Alison Fernandes

My work investigates the importance of scientific relations for our practical and theoretical lives. The aim is to use agential standards to pick out objective relations and explain their temporal features. In my PhD dissertation (Columbia University, 2016), I argued that we should make sense of causation by thinking about its relevance for deliberation. According to the ‘Deliberative Account’, causal relations correspond to the evidential relations we need when we decide on one thing in order to achieve another. This account explains why causation matters to us—causal relations are needed for good decision-making. By relating causation to fundamental laws, the account reconciles causation with the picture of the world presented by fundamental physics. And by relating causation to physical asymmetries, the account explains why causes come prior in time to their effects. In current work, I also consider the relations between deliberation, evidence and causation in the context of time travel.
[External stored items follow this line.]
crystal	space group	case	functional	remark	result
the reaction SiF3* → SiF2* + F* on Si-terminated NbSi2(10-12)	-	-	rev-vdW-DF2	this method missed its lab check; the top lies below the separated reactants or products	forward activation barrier from the adsorbed reactant 0.21 eV
dihafnium silicide (Hf2Si)	I4/mcm, #140	0.2 atomic percent excess hafnium	r²SCAN + dilute-defect thermodynamics	this method missed its lab check on diffusion in compounds; a lower path may exist	Ea,eff for Hf_i-mediated diffusion along [001] at 300 °C (formation + migration) 7.04 eV
Sc3RuC4	Immm, #71	structure optimized with r2SCAN, axes chosen so that c > b > a	r²SCAN + Boltzmann transport with a constant mean free path	this method missed its lab check; the lattice has imaginary phonons at 295 K in one or more functionals; the mean Hall coefficient's sign depends on the scattering that is assumed; the bands' parts of the mean Hall coefficient nearly cancel, so unequal scattering could change even its sign; so anisotropic that a polycrystal's value can lie far from the mean	295 K ordinary Hall coeff. (low field, B along a, − for electrons, + for holes) -1.77 ×10⁻¹⁰ m³/C; ordinary RH at 295 K (H ∥ b, low-field limit, negative if electron-like) -1.68 ×10⁻¹⁰ m³/C; 295 K low-field ordinary Hall coefficient (B along c, electrons negative, holes positive) -0.121 ×10⁻¹⁰ m³/C; ordinary Hall coefficient R0 in the weak-field limit at 295 K, averaged over directions (negative for electron-like carriers) -1.19 ×10⁻¹⁰ m³/C
gas-phase reaction SiCl3CH2CHCH2 → SiCl3CHCHCH2 + H	-	-	a collision-limit estimate on CCSD(T)//PBE0-D3(BJ) with Lindemann falloff	not checked against measurements	log10(k_max / s⁻¹) at 300 °C in 100 Pa N2, with k_max an upper bound on the rate constant -16.1
amorphous In-Ga-Zn oxide (In:Ga:Zn = 2:3:1)	-	In atom (neighbours O at 2.06, 2.10, 2.10, 2.12 and 2.27 Å; nearest metal Zn at 2.99 Å; 5.24 Å from the defect) at an O vacancy (charge +1; the missing O was bonded to 2 Ga and 1 Zn; nearest metals Ga at 1.8 Å, Zn at 2.1 Å, Ga at 2.2 Å, Zn at 2.8 Å and Ga at 3.2 Å)	HSE06 on r²SCAN geometries	not checked against measurements; a learned potential made the glass; it may ionize in a larger cell; this method's Ga and In couplings were 30 to 70% too small in two measured radicals; the isotropic part lacks core polarization; this form is never the stable one in HSE06	¹¹⁵In isotropic hyperfine coupling constant 153 MHz; ¹¹⁵In hyperfine coupling tensor principal component (smallest in magnitude) 148 MHz; ¹¹⁵In hyperfine coupling tensor principal component (intermediate in magnitude) 148 MHz; ¹¹⁵In hyperfine coupling tensor principal component (largest in magnitude) 162 MHz
a-Al2O3 with a surface OH coverage of 7.2 per nm²	-	MoO2Cl2 adsorbed on a full inhibitor layer of CF3C2H4SH (bound by CF3C2H4SH + OH* → C3H4SF3* + H2O; 2.7 per nm²), less one molecule per cell,, lateral cell area 1.11 nm², under 10 Pa of gas	transition-state theory on optB88-vdW//r²SCAN+rVV10	not checked against measurements; one patch of a glass that a learned potential made; the slab has a lower form; with estimated vibrations	lg θeq for molecular adsorption at 400 °C, with no reactions considered -3.8
wz-Al0.83Sc0.17N with a cation-site Lu concentration of 2.08%	-	fully relaxed, single Al39Sc8LuN48 SQS	LDA	not checked against measurements	cell length a 3.173 Å; unit-cell parameter c 4.971 Å
the reaction cyclo[C(CH3)(SiCl2)CHCHCHCH]* → cyclo[C(CH3)(SiCl)CHCHCHCH]* + Cl* on Si-terminated PtSi(011) (axes b < a < c)	-	-	harmonic transition-state theory on RPBE//rev-vdW-DF2	the surface itself rearranges	log10 of the reverse rate constant in s⁻¹ at 300 °C, per site at unit coverages 7.9
NH2/H-terminated AlN(10-10) (one NH2 on each surface Al, one H on each surface N)	-	band of the antisymmetric Mo-O stretch of O bonded to Mo (mixed with the twist of NH2 bonded to Al and Mo; one mode per cell) at the reacting site after the step N-H* + MoO2Cl2 → N-MoO2Cl* + HCl, in-plane cell area of 0.9 nm²	PBEsol	the product may have lower forms	mean bond distance of the stretching bonds 1.733 Å
DMAC (AlMe2Cl) on bare Ru(0001)	-	non-dissociative adsorption, θ = 0.99 nm⁻²	rev-vdW-DF2	the same calculation in r2SCAN+rVV10 missed its lab check; at best metastable, as a reacted form is lower in r2SCAN+rVV10	adsorption energy relative to ½ [AlMe2Cl]2 -1.23 eV
a-InGaZnO (In:Ga:Zn = 1:3:6)	-	O atom (bonded to 2 In, 1 Ga and 1 Zn; 2.65 Å from the defect) at an O vacancy holding one H (charge -1; as H on metal; the missing O was bonded to 2 In, 1 Ga and 1 Zn; nearest metals In at 2.0 Å, Zn at 2.0 Å, Ga at 2.5 Å, In at 2.6 Å and Zn at 3.1 Å)	r2SCAN	such values missed their lab check; a learned potential made the glass; the structure isn't a minimum in HSE06; metals trap two of the electrons, and in HSE06 such forms are almost never as stable as charge +1; includes a lasting rearrangement of the glass	C_Q (e²qQ/h) of ¹⁷O 1.63 MHz; quadrupole asymmetry parameter η 0.45
hydroxylated monoclinic ZrO2(001), with 7.5 bridging OH per nm²	-	reaction O-H* + AlMe2(OiPr) → O-AlMe(OiPr)* + CH4 (first ligand exchange), 1.07 nm² cell	rev-vdW-DF2//r²SCAN+rVV10	not checked against measurements	E_ads of the unreacted molecule (negative = bound) -2.32 eV; energy change on going from the separated reactants to the separated products -2.47 eV; energy of reaction from isolated reactants to isolated products, at the best site identified -3.82 eV; reaction energy ΔE, separated reactants → adsorbed products (before desorption) -2.63 eV; energy cost of desorbing the gaseous product from the surface 0.16 eV
a-InGaZnO (In:Ga:Zn = 4:1:1)	-	O atom (bonded to 2 In, 1 Ga and 1 Zn; to 1 In, 1 Ga and 1 Zn without the defect; 3.27 Å from the defect) at interstitial H (charge -1; as a hydroxyl; nearest metals Zn at 2.5 Å, In at 2.8 Å, In at 2.8 Å, Ga at 3.0 Å and Ga at 3.1 Å)	r2SCAN	such values missed their lab check; a learned potential made the glass; it may ionize in a larger cell; metals trap two of the electrons, and in HSE06 such forms are almost never as stable as charge +1	C_Q (e²qQ/h) of ¹⁷O -3.94 MHz; quadrupole asymmetry parameter η 0.04
underdense amorphous InGaZnO4 of density 5.53 g/cm³	-	O atom (bonded to 2 Ga and 1 Zn; 2.78 Å from the defect) at an O vacancy holding one H (charge -1; as H on metal; the missing O was bonded to 1 In, 2 Ga and 1 Zn; nearest metals Ga at 1.8 Å, In at 2.5 Å, Ga at 2.5 Å, Zn at 2.7 Å and Zn at 2.9 Å)	r2SCAN	not checked against measurements; a learned potential made the glass; it may ionize in a larger cell; metals trap two of the electrons, and in HSE06 such forms are almost never as stable as charge +1; includes a lasting rearrangement of the glass; without the cell's charged background, about 0.2 eV higher per unit of positive charge; with the core hole its sign may differ	initial-state chemical shift of the O 1s binding energy from its mean in the defect-free film 0.33 eV; O 1s binding energy shift in the initial-state approximation, relative to the same atom without the defect -0.18 eV
the gas-phase protolysis Pt(CH3)3Cp + HCOOH → Pt(HCOO)(CH3)2Cp + CH4	-	-	transition-state theory with Eckart tunneling on ωB97M-V//ωB97X-D3(BJ)	this method missed its lab check on rates	log₁₀[k∞(100 °C)/(cm³ molec⁻¹ s⁻¹)] -33.3; log₁₀[k∞(200 °C)/(cm³ molec⁻¹ s⁻¹)] -29.7; log₁₀[k∞(300 °C)/(cm³ molec⁻¹ s⁻¹)] -27.2; log₁₀[k∞(400 °C)/(cm³ molec⁻¹ s⁻¹)] -25.4
alpha-cristobalite SiO2(101) with 4.9 surface hydroxyls per nm² present as single silanols	-	reaction O-H* + MoO2Cl2 → O-MoO2Cl* + HCl at a full inhibitor layer of (dimethylamino)trimethylsilane (bound by SiMe3(NMe2) + H* → SiC3H9* + C2H7N; 2.5 per nm²), lateral cell area 1.63 nm², under 10 Pa of gas	transition-state theory on r²SCAN+rVV10	not checked against measurements; with estimated vibrations	log10 of the net turnover frequency in s⁻¹ at 250 °C, neglecting competing reactions -7.1; log10 of the net turnover frequency in s⁻¹ at 400 °C, neglecting competing reactions -5.9; log10 of the net turnover frequency in s⁻¹ at 550 °C, neglecting competing reactions -5.2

At the Center, I’ll explore three further contexts in which agential standards may help make sense of scientific relations: unificationism about laws and explanation, how we rule out theories whose truth would undermine their evidential bases (including ‘Boltzmann brain’ scenarios), and how objective chances guide reasoning. I’m also an editor and contributor to Science Visions, the Philosophy of Science Association Women’s Caucus blog.
After finishing her year at the Center, Alison was accepted into another post-doc position at the University of Warwick.